Transcribe exactly the line that contains "At the DFT (r2SCAN) level, Zr2PbC" and every line after it to the end of the entries, and nothing more.

» Records shown:
++++++++++++++++++++

Simulation summary

crystal, functional, energy from the start [eV]
"Si: silicon with 1 As added and 3 Si removed, in charge state −1, structure 686f3c", PBEsol, -0.32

We ran r2SCAN on Al on Hf's site next to Sn on Hf's site in monoclinic HfO2 (space group P21/c) (charge -1) and found that its net Bader charge of one hafnium atom located 3.0 Å from the centre of the defect is 2.64 e, its q_Bader(O) for one atom 3.1 Å from the defect center (lower of 2 distinct values at this distance) is -1.42 e, its Bader charge on a single O atom at 3.1 Å from the defect centre, the higher of 2 distinct values there is -1.30 e, its net Bader charge of one oxygen atom located 3.2 Å from the centre of the defect is -1.30 e, its net Bader charge of one oxygen atom located 3.4 Å from the centre of the defect is -1.42 e and its net Bader charge of one oxygen atom located 3.9 Å from the centre of the defect is -1.40 e.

{"compound": "amorphous SiO2 with 4.1 OH per nm²", "system": "reaction O-H* + (O)2Al(OiPr)* → (O)3Al* + iPrOH (later ligand exchange; following O-H* + AlMe2(OiPr) → O-AlMe(OiPr)* + CH4 and then O-H* + O-AlMe(OiPr)* → (O)2Al(OiPr)* + CH4; the grafted Al is bonded to two O, one OH and one Si of the surface), 1.45 nm² cell", "method": "transition-state theory on HSE06-D3(BJ)//r²SCAN+rVV10", "remark": "r2SCAN+rVV10 missed its lab check on barriers; one patch of a glass that a learned potential made; the products lie above the transition state", "log₁₀ of the first-order rate constant for barrier crossing at 100 °C, in s⁻¹": 7.2, "log₁₀ of the first-order rate constant for barrier crossing at 200 °C, in s⁻¹": 8.2, "log₁₀ of the first-order rate constant for barrier crossing at 300 °C, in s⁻¹": 8.9, "log₁₀ of the first-order rate constant for barrier crossing at 400 °C, in s⁻¹": 9.3}
{"compound": "otherwise H-covered silicon(001)-2×1, strained by −3.0% in-plane", "system": "reaction Cl* + H* → HCl(g) (recombinative desorption) with one atom from each of two neighbouring top atoms that aren't dimerised (SiH-Cl and SiH-H), slab model with a 2.22 nm² lateral cell", "method": "transition-state theory on r²SCAN+rVV10", "remark": "this method missed its lab check on barriers; a lower path may exist", "log₁₀ of the first-order rate constant for barrier crossing at 400 °C, in s⁻¹": -1.8, "log₁₀ of the first-order rate constant for barrier crossing at 600 °C, in s⁻¹": 1.6, "log₁₀ of the first-order rate constant for barrier crossing at 800 °C, in s⁻¹": 3.7, "log₁₀ of the first-order rate constant for barrier crossing at 1000 °C, in s⁻¹": 5.2}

Calculated properties

At the r²SCAN+D3(BJ) level, Ba2CdH6 in Fm-3m (on the lattice of Ba2MgH6) (remark: without LO-TO splitting) shows a highest optical phonon frequency at Γ of 1259 cm^-1. According to DFT-PBEsol, Cu2ZnTiS2Se2 in Fmm2, #42 (remark: without LO-TO splitting) has a highest optical phonon frequency at Γ of 401 cm^-1. At the DFT-PBEsol level, Mg2Cd3SeTe4 in R3m (remark: without LO-TO splitting) shows a highest optical phonon frequency at Γ of 296 cm^-1. According to DFT-PBEsol, In5ScN6 in P31m, #157 (remark: without LO-TO splitting) has a highest optical phonon frequency at Γ of 584 cm^-1. At the hybrid DFT (HSE06) level, Sb3AlN3As in Pm, #6 (remark: without LO-TO splitting) shows a highest optical phonon frequency at Γ of 751 cm^-1. According to DFT-PBEsol, Mg3GeS4 in I-42m (on the lattice of Mg3GeSe4) (remark: without LO-TO splitting) has a highest optical phonon frequency at Γ of 264 cm^-1. At the DFT-PBEsol level, WPtNi in I4mm (remark: without LO-TO splitting) shows a highest optical phonon frequency at Γ of 261 cm^-1. At the DFT-PBEsol level, Nb11Cu in Immm (remark: without LO-TO splitting) shows a highest optical phonon frequency at Γ of 234 cm^-1.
GdH3 (P63/mmc)
functional: PBEsol
density of states within about 0.4 eV of the Fermi energy: 0.044 states/eV per atom
near-E$_F$ spin polarization: 18.25 %
maximum site-projected spin moment: 6.799 μ_B

C4Cu2KRb (P4/mmm), 1 + 1 superlattice
functional: HSE06
hole effective mass m$_h$* harmonically averaged over directions: 1.040 m_0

Crystal & Space group & Case & Functional & Result & experiment \\
\hline
InGaN2 (indium gallium nitride) & P-4m2 & +1.2% uniaxial strain parallel to [001] & PW91 & volume 14 A^3/atom & - \\
ScGa2AlN4 (scandium gallium aluminum nitride) & Cmmm & - & DFT-PBEsol & conduction-band effective mass 0.21 mₑ & - \\
GeSi3 & P-4m2 & (001) biaxial strain, ε = -0.8% & DFT (r2SCAN) & E_strain 1.472 meV atom⁻¹; ⟨σ∥⟩ (tension positive) -1.402 GPa & - \\
Pt & Fm-3m & at 10 gigapascals & DFT-PBEsol & electron-phonon coupling strength λ 0.491; electron mean free path λ (300 K) 6.731 nm & Pt (Fm-3m) at ambient pressure: electron–phonon coupling constant 0.6 (empirical, from tunnelling, Tc and specific heat) \\
Na2Te & Fm-3m & +1.6% uniaxial strain along [110] & GW (G0W0 from PBE) & calculated band-gap energy 3.5 eV & - \\
LuAuGe (lutetium gold germanide) & P6_3mc & in the unit cell of LaAuGe & DFT-PBEsol & average nearest-neighbor distance 2.793 angstrom; ⟨dNN⟩ (Lu site, 12-fold coordination) 3.271 angstrom & - \\
diamond (C) & - & - & DFT (LDA) & calculated band-gap energy 4.2 eV & band gap 5.4 eV (diamond, 298 K) \\
TaMo2 intermetallic & I4/mmm & - & DFT-PBEsol & lowest zone-center optical phonon frequency (negative if imaginary) 167.9 cm⁻¹; e-ph resistivity at room temperature (I ∥ ab) 3.687 micro-ohm cm; ρc (phonon-limited, 300 K) 4.369 micro-ohm cm; electron-phonon coupling strength λ 0.192; electron mean free path λ (300 K) 23.75 nm & - \\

Simulation summary

At the PBEsol level, the band of the bend of OH bonded to Si (mixed with the Si-O stretch of OH bonded to Si; motion of the slab's own bonds; the higher in wavenumber of 2 such; one mode per cell) at the reacting site before the step O-H* + SiHCl3 → O-SiHCl2* + HCl on amorphous SiO2 with 4.1 OH/nm² (supercell cross-section 1.5 nm²) (remark: not checked against measurements; one small patch, and a learned potential made the glass; less sure, as it couples to atoms that were held; rough, from few k-points) shows an IR intensity per cell summed over both in-plane directions of 280 km/mol. At the rev-vdW-DF2 level, the band of the symmetric Si-Cl stretch of Cl bonded to Si (mixed with the motion of the slab's own bonds; Si-Si stretch of Si bonded to three Cl and Si; one mode per cell) at the reacting site after the step SiCl2(g) + Cl* → SiCl3* (at a surface Si atom) on Si(001)-(2×1):Cl surface (supercell cross-section 2.4 nm²) (remark: not checked against measurements; the product may have lower forms; less sure, as it couples to atoms that were held) shows an IR intensity per cell with the field normal to the surface of 2.9 km/mol. According to PBEsol, the band of the antisymmetric Si-N stretch of NH bonded to two Si (one mode per cell) at the reacting site after the step N-H* + SiMe3Cl → N-SiMe2Cl* + CH4 on (0001) face of beta-Si3N4 carrying 6.0 NH2 sites and 6.0 NH sites per nm² (supercell cross-section 1.5 nm²) (remark: not checked against measurements; the product may have lower forms; rough, from few k-points) has an IR intensity per cell summed over both in-plane directions of 110 km/mol.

Simulation summary

Q: What does SevenNet-0 (machine-learned potential) give for CsCl-type RhIn (-3% isotropic strain within the (001) plane)?
A: The V/N is 16.8 Å^3/atom.
Experimentally, unstrained RhIn (Pm-3m) has a volume of 16.32 Å³/atom (diffraction).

Calculated properties

Q: What does DFT-LDA give for Ge substituting for N in In4NPAs2 (P1) (1 in 4) (remark: doubtful: it includes the strain energy of another functional's geometry)?
A: The ΔE_sub is 0.4 eV.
We ran DFT (PBE) on an Al-on-Si substitution (AlSi) in C₃Mo₂SiZr₂ (P6₃mc, hexagonal) (with 25% aluminum) and found that its density of states within about 0.4 eV of the Fermi level is 0.361 states/eV per atom. We ran DFT (PBEsol) on a neutral Nb vacancy defect (VNb) in Li₂NbO₆Ta (R3, rhombohedral) (40-atom simulation cell) and found that its net spin moment of the cell is 5 μB and its largest spin moment on one atom is 0.817 μB. When a neutral O interstitial in fcc Ir (Fm-3m) (27-atom cell) is calculated with DFT (PBEsol), the density of states within about 0.4 eV of the Fermi level is 0.908 states/eV per atom. We ran rev-vdW-DF2 on a neutral S-on-Te antisite in TaWS3Te (P3m1) (24-atom cell) and found that its mean outward shift of the defect site's first shell of neighbours is -0.052 Å and its largest shift of a host atom is 0.058 Å. We ran DFT (PBEsol) on a Cd-on-Fe substitution (CdFe) in LiNbO3-type FeInO₃ (with 12.5% cadmium) (remark: not the ground state; doubtful: the cell isn't fully relaxed) and found that its density of states within about 0.4 eV of the Fermi level is 0.477 states/eV per atom, its spin polarisation near the Fermi level is -34.89 %, its net spin moment of the cell is 33.44 μB and its largest spin moment on one atom is 3.910 μB. We ran DFT (PBE) on AlMg(10-10) surface (R-3m, rhombohedral) (d_slab = 5.3 Å) and found that its work function is 3.92 eV. When BeCdP₄Sn₂(100) surface (I-4, tetragonal) (d_slab = 14.2 Å) is calculated with DFT (r2SCAN), the mean distance to the nearest neighbour is 2.319 Å, the distance between the film's outermost nuclei is 13.42 Å and the shortest distance between two atoms is 2.077 Å. When AuCoLi₂Mg₄(11-20) surface (R-3m, rhombohedral) (d_slab = 9.0 Å) is calculated with PET-MAD-S 1.6 (machine-learned potential), the surface energy is 1.00 J/m². Experimentally, BiSBr (Pnma) has a = 8.02, b = 4.01, c = 9.7 Å (diffraction, on the paper's own axes). We ran PBE+D3(BJ) on demicheleite-(Br) (bismuth thiobromide) and found that its lattice constant a is 8.157 Å, its lattice constant b is 4.053 Å and its lattice constant c is 9.719 Å. We ran DFT (PBE) on Zn substituting for B in B2Te5 (I4/m) (x_Zn = 6.25%) and found that its calculated gap between filled and empty levels is 0.000 eV. We ran DFT-LDA on vacancy-ordered double perovskite cesium chlorostannate(111) surface (d_slab = 6.2 Å) (remark: doubtful: it includes the strain energy of another functional's geometry) and found that its surface energy is 0.12 J/m². We ran DFT-LDA on CaNi₂Si₂ (I4/mmm, tetragonal) and found that its calculated band gap is 0.00 eV. When an O-on-N substitution (ON) in LaNSc₃ (Pm-3m, cubic) (with 14.3% oxygen) is calculated with DFT-LDA, the density of states within about 0.4 eV of the Fermi level is 1.077 states/eV per atom. We ran PBE+D3(BJ) on a two-dimensional (2D) nanosheet of O₂PbSn (P4/nmm, tetragonal) (1L nanosheet) and found that its cleavage energy is 0.47 J/m². When Ca₂IP(11-20) surface (R-3m, rhombohedral) (d_slab = 17.2 Å) is calculated with PET-MAD-S 1.6 (machine-learned potential), the surface energy is 0.79 J/m². We ran DFT (PBE) on a neutral B vacancy in BN (Fmm2) (24-atom cell) (remark: doubtful: the moment doesn't fit the electron count, so bands are partly filled on this k-mesh) and found that its net spin moment of the cell is 2.544 μB and its largest spin moment on one atom is 0.311 μB.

crystal & symmetry & system & theory & E$_{opt}$ (lowest bright exciton, band gap from HSE06) [eV] \\
\hline
RbLuS$_2$ & #166 & gap: HSE06 & the Bethe-Salpeter equation (on r2SCAN's bands, from HSE06's gap) & 3.63 \\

First-principles data

CdHgTe₂ [P4̄m2] was studied in Stillinger-Weber (force field), where its volume equals 33.8 Å³/atom.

Calculated properties

## ferroelectric orthorhombic hafnium oxide, missing Hf atom (v_Hf), overall spin moment 1 μB when the defect charge is -1, 0 μB when it is -2
DD-r²SCAN results
remark: such values missed their lab check
relaxation energy (charge -1, from the geometry of charge -2): 1.53 eV
Huang Rhys factor (charge -1, from the geometry of charge -2): 39
effective phonon energy (charge -1, along the -1/-2 configuration coordinate): 35 meV
relaxation energy (charge -2, from the geometry of charge -1): 1.65 eV
Huang Rhys factor (charge -2, from the geometry of charge -1): 40
effective phonon energy (charge -2, along the -1/-2 configuration coordinate): 37 meV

Calculated properties

At the DFT (r2SCAN) level, La8Ga2Sn (space group C2/m) shows a mean atomic volume of 31.2 Å3/atom.

According to r2SCAN+rVV10, SrSn2Sb2 (space group R-3m, No. 166) has a mean atomic volume of 32.1 Å3/atom.

At the r2SCAN+U level, vanadium(III) sulfate (V2(SO4)3) (space group C2/c, No. 15) shows a mean atomic volume of 11.8 Å3/atom.

At the DFT (r2SCAN) level, Zr2PbC (space group P63/mmc, No. 194) shows a mean atomic volume of 18.7 Å3/atom.

According to DFT (r2SCAN), Nb2GaSb3 (space group P-4m2) has a mean atomic volume of 20.4 Å3/atom.

At the DFT (r2SCAN) level, Ca2Ag12Ga5 (space group R-3m, No. 166) shows a mean atomic volume of 18.8 Å3/atom.

According to DFT (r2SCAN), YFeGe3 (space group I4mm) has a mean atomic volume of 17.7 Å3/atom.

At the r2SCAN+rVV10 level, Cs6Au3BrCl2 (space group C2/m) shows a mean atomic volume of 44.4 Å3/atom.

At the DFT (r2SCAN) level, La2HfCo9 (space group R-3m, No. 166) shows a mean atomic volume of 14.8 Å3/atom.

According to DFT (r2SCAN), CrMnAlB2 (space group Amm2, No. 38) has a mean atomic volume of 9.4 Å3/atom.

According to DFT (r2SCAN), Ca2Lu2Sn2O (space group I4/mmm, No. 139) has a mean atomic volume of 24.9 Å3/atom.

According to DFT (r2SCAN), ZrCoBN (space group P4/nmm, No. 129) has a mean atomic volume of 10.1 Å3/atom.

++++++++++++++++++++

» Result:
At the DFT (r2SCAN) level, Zr2PbC (space group P63/mmc, No. 194) shows a mean atomic volume of 18.7 Å3/atom.

According to DFT (r2SCAN), Nb2GaSb3 (space group P-4m2) has a mean atomic volume of 20.4 Å3/atom.

At the DFT (r2SCAN) level, Ca2Ag12Ga5 (space group R-3m, No. 166) shows a mean atomic volume of 18.8 Å3/atom.

According to DFT (r2SCAN), YFeGe3 (space group I4mm) has a mean atomic volume of 17.7 Å3/atom.

At the r2SCAN+rVV10 level, Cs6Au3BrCl2 (space group C2/m) shows a mean atomic volume of 44.4 Å3/atom.

At the DFT (r2SCAN) level, La2HfCo9 (space group R-3m, No. 166) shows a mean atomic volume of 14.8 Å3/atom.

According to DFT (r2SCAN), CrMnAlB2 (space group Amm2, No. 38) has a mean atomic volume of 9.4 Å3/atom.

According to DFT (r2SCAN), Ca2Lu2Sn2O (space group I4/mmm, No. 139) has a mean atomic volume of 24.9 Å3/atom.

According to DFT (r2SCAN), ZrCoBN (space group P4/nmm, No. 129) has a mean atomic volume of 10.1 Å3/atom.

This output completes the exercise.